From the annotations:

First appearance in "The Angels of Mons" (1915). The Monstrance is a receptacle for the Eucharistic host, or alternatively for the display of relics.

sacring: consecration of the bread and wine during Mass

enfiladed: subjected to gunfire along their entire line

cannonade: continuous cannon fire

the Crystal Palace in the old days: from 1865 to 1936 - with a hiatus during the 1910s - the Brock's fireworks company put on annual displays ("Brock's benefits") at the Crystal Palace site. Interestingly, in the 1920s the phrase "Brock's benefits" would begin to be used to describe artillery battles in the Great War.

gehenna-fire: hellfire

tinnitus: ringing in the ears

St.

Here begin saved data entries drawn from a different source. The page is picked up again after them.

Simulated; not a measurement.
{"formula": "AgGa4Al7", "space_group": "P-3m1", "property": "orbital make-up of the electronic states", "method": {"name": "r²SCAN, with Löwdin's projections of the states", "program": "our DFT code", "known_error": "In our tests on 61 crystals, our DFT code and VASP agreed within 0.05 eV on a centre and 1 point on a share nine times in ten, but another choice of orbitals often changes a share by 10 to 60% of itself, and typically moves a centre by 0.1 eV, or by 0.3 for an early metal's d and 0.7 for a metal's p."}, "notes": ["Our DFT code projects the states on free atoms' orbitals, made orthogonal by Löwdin's method, and our own script averages over energy, so counts and shares are approximate.", "A shell's centre is the mean energy of the middle 80% of its filled states, over all its element's atoms, and its marks are the means around their 10% and 90% points. Its count includes its share of the bonds, so a formally empty shell has one too.", "Energies are from the Fermi level, and states are counted down to −12 eV, or −17 for Ga 4s, Ga 4p and Al 3p. A shell may have gaps between its marks, so its centre is a mean and needn't be a level. Weight in a distant band can pull a mark far out, and the centre too.", "Densities of states are of both spins, and are converged to about 5%, except beside narrow peaks and in dips. Those at the Fermi level are averaged over about 0.1 eV, so beside a steep edge they take in its tail.", "The rest of the states lies in shells that aren't named, such as most elements' outer s, or in no orbital, as between the atoms. Most metals' empty p shells aren't projected on, so their neighbours' counts and shares take in part of that weight."], "structure": {"cell": {"a": 2.884, "c": 27.327}, "sites": [["Ag", "1a", 0, 0, 0], ["Ga", "2d", "1/3", "2/3", 0.1658], ["Ga", "2d", "1/3", "2/3", 0.4158], ["Al", "1b", 0, 0, 0.5], ["Al", "2c", 0, 0, 0.2492], ["Al", "2d", "1/3", "2/3", 0.6682], ["Al", "2d", "1/3", "2/3", 0.9174]], "relaxed_in": "r²SCAN", "starting_structure": "a calculated one from the Alexandria database"}, "values": {"filled_shells": {"Ag 4d": {"electrons_per_atom": 9.8, "centre_eV": -5.78, "lower_mark_eV": -7.1, "upper_mark_eV": -4.3}, "Ga 4s": {"electrons_per_atom": 1.2, "centre_eV": -5.58, "lower_mark_eV": -10.7, "upper_mark_eV": -1.0}, "Ga 4p": {"electrons_per_atom": 2.0, "centre_eV": -4.58, "lower_mark_eV": -9.6, "upper_mark_eV": -0.8}, "Al 3p": {"electrons_per_atom": 2.0, "centre_eV": -4.6, "lower_mark_eV": -9.2, "upper_mark_eV": -0.9}}, "states_at_the_fermi_level_per_eV_per_atom": 0.37, "mean_states_per_eV_per_atom_in_ranges_from_the_fermi_level": {"−1.5 to 0 eV": 0.34, "−0.3 to 0 eV": 0.37, "0 to 0.3 eV": 0.36, "0 to 1.5 eV": 0.36}, "shares_at_the_fermi_level_percent": {"Al 3p": 39, "Ga 4p": 23, "Ga 4s": 11, "Ag 4d": 1, "the rest": 27}, "states_at_the_fermi_level_per_eV_per_atom_of_its_element": {"Ag 4d": 0.057, "Ga 4s": 0.12, "Ga 4p": 0.25, "Al 3p": 0.25}}, "ground_state": {"method": "r²SCAN", "program": "our DFT code", "energy_above_hull_meV_per_atom": 67, "magnetic_order": "none"}, "notes_on_the_results": {"notes": ["Within 1.5 eV of the Fermi level the density of states, per eV and atom and averaged over about 0.1 eV, is highest (0.38) at −0.15 eV. Within 1.5 eV of the Fermi level it is lowest (0.28) at the lower end of that range."]}, "run_times": {"this_property": ["Our DFT code, r²SCAN single point with density of states (12 atoms, 588 k-points, 2,028-point k-mesh for the density of states): 13 s on 16 vCPUs (AMD EPYC)."]}}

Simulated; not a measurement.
{"formula": "Sr3(PO4)2", "space_group": "R-3m", "property": "the elastic constants, and the bulk, shear and Young's moduli", "method": {"name": "small strains, starting from the crystal as relaxed in rVV10", "program": "VASP 6.6.1", "run_in": "rVV10", "as_run": ["VASP strained the relaxed crystal, in rVV10."], "in_general": "The cell is strained slightly along each independent direction, its atoms are relaxed, and the elastic constants are read from the stresses, in the ground state's own method and magnetic order. The moduli are Hill's means for a dense polycrystal at 0 K. They say how a perfect crystal gives at first, and nothing of when it yields or breaks. Our DFT code, VASP or ABINIT gives the forces and stresses, and our own scripts fit the constants to them. Outside our DFT code they also relax the atoms, and they correct VASP's stress for its cutoff."}, "notes": ["VASP strained the relaxed crystal, in rVV10."], "values": {"bulk_modulus_in_GPa": 95, "shear_modulus_in_GPa": 47, "Young's_modulus_in_GPa": 120}, "structure": {"cell": {"a": 5.434, "c": 19.941}, "sites": [["Sr", "3a", 0, 0, 0], ["Sr", "6c", 0, 0, 0.2065], ["P", "6c", 0, 0, 0.4067], ["O", "6c", 0, 0, 0.329], ["O", "18h", 0.1568, 0.8432, 0.5667]], "relaxed_in": "rVV10", "starting_structure": "a measured one from the Crystallography Open Database"}, "notes_on_the_results": {"notes": ["Elastic constants in GPa (atoms relaxed under strains of about 1%, x along a and y in the plane of a and b): C₁₁ = 153, C₁₂ = 65.4, C₁₃ = 55.8, C₃₃ = 197, C₄₄ = 44.5, C₁₄ = −10.8.", "A polycrystal, by Hill's mean: bulk modulus 94.9 GPa, shear modulus 46.5 GPa, Young's modulus 120 GPa, Poisson's ratio 0.29."]}, "run_times": {"this_calculation": ["The learned potential PET-OMat, finite-difference Hessian to precondition DFT's relaxation, 5 runs (13 atoms): 8 to 12 s each on 4 vCPUs (AMD EPYC), summing to 55 s.", "VASP, rVV10 relaxation in a fixed cell for the elastic constants, 5 runs (13 atoms, 128 k-points): from 83 s (2 steps) to 5.9 min (4 steps) on 16 vCPUs, summing to 22 min.", "Together these used 5.9 vCPU-hours."]}}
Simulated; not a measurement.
{"formula": "K3NaRe2O9", "space_group": "P6_3/mmc", "property": "effective masses", "method": {"name": "r²SCAN without spin–orbit coupling or phonons, as the bare bands' conductivity masses, averaged over each edge's carriers at 300 K", "program": "The DFT code and BoltzTraP2 26.3.1"}, "notes": ["A carrier's mass is the harmonic mean over directions.", "The distance to the next band is the least at one k-point, among the states within 0.1 eV of the edge.", "Spin–orbit coupling on its heavy atoms can change the masses markedly.", "Values are capped at 50 mₑ. A heavier mass is only rough, and the interpolation's noise can make it far too light.", "The remaining notes are on the crystal's structure and ground state.", "The gap in r²SCAN is typically 20 to 30% too narrow, by our tests."], "caution": "Some of these results are doubtful; see the notes after them.", "structure": {"cell": {"a": 5.997, "c": 14.309}, "sites": [["K", "2b", 0, 0, 0.25], ["K", "4f", "1/3", "2/3", 0.1155], ["Na", "2a", 0, 0, 0], ["Re", "4f", "1/3", "2/3", 0.6488], ["O", "6h", 0.5298, 0.0596, 0.25], ["O", "12k", 0.1819, 0.3638, 0.5935]], "relaxed_in": "r²SCAN", "starting_structure": "a calculated one from the Materials Project"}, "values": {"electron_mass_mₑ": 3.1, "electron_masses_by_direction_mₑ": {"in the ab plane": 6.7, "along c": 1.5}, "electron_density_of_states_mass_mₑ": 5.3, "effective_density_of_conduction_states_at_300_K_per_cm3": 3.1e+20, "conduction_bottom_at": "Γ", "distance_to_the_next_conduction_band_eV": 0.0, "hole_mass_mₑ": 5.4, "hole_masses_by_direction_mₑ": {"in the ab plane": 3.6, "along c": "over 50"}, "hole_density_of_states_mass_mₑ": 5.8, "effective_density_of_valence_states_at_300_K_per_cm3": 3.5e+20, "valence_top_at": "Γ", "distance_to_the_next_valence_band_eV": 0.0}, "ground_state": {"method": "r²SCAN", "program": "dft", "energy_above_hull_meV_per_atom": 0, "magnetic_order": "none"}, "notes_on_the_results": {"notes": ["Two bands meet at the conduction bottom, to within 5 meV.", "Holes, whose edge lies at Γ: 3.65 mₑ in the ab plane and 99 along c, with a harmonic mean of 5.37. Their density-of-states mass, with all bands and valleys, is 5.78 mₑ. At the edge's own wavevector, the next band lies 0.02 eV lower. Among the states within 0.1 eV of the edge, that vertical distance falls to zero."], "on_the_method": {"known_error": "We have no test on bands as narrow as its electrons' and holes', whose masses depend strongly on the functional, and whose real carriers often hop as small polarons."}}, "run_times": {"this_property": ["r²SCAN single point with band energies, 6 runs (30 atoms, 32 k-points): from 8 s (bands at 16 k-points) to 64 s (bands at 320 k-points) on 16 vCPUs (AMD EPYC), summing to 2.7 min.", "BoltzTraP2, band interpolation and Boltzmann transport (30 atoms, 12 bands, 186 irreducible k-points): 14 s on 4 vCPUs (AMD EPYC).", "Together these used 44 vCPU-minutes."]}}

Lambert on that terrible day: widespread reports of what came to be knows as "the German atrocities", both real and inflated in Allied propaganda, followed in the wake of the German invasion of Belgium and France. Machen, inventing his own war atrocity, has out-Heroded Herod.

Ave Maria Stella: more likely the medieval plainsong hymn to Mary, "Ave Maris Stella", "Hail Star of the Sea".

The picture used is "Village de Saint-Lambert." by Entomolo, used here under the Creative Commons Attribution-ShareAlike 4.0 International (https://creativecommons.org/licenses/by-sa/4.0/deed.en).

This wouldn't be the actual village of St. Lambert referenced in the story, if such a place even exists at all. While the village pictured is in northern France, it is much too far west for the Germans to have ever made it to in WW1, but it does look very typical of French villages, so gives a good feels for setting.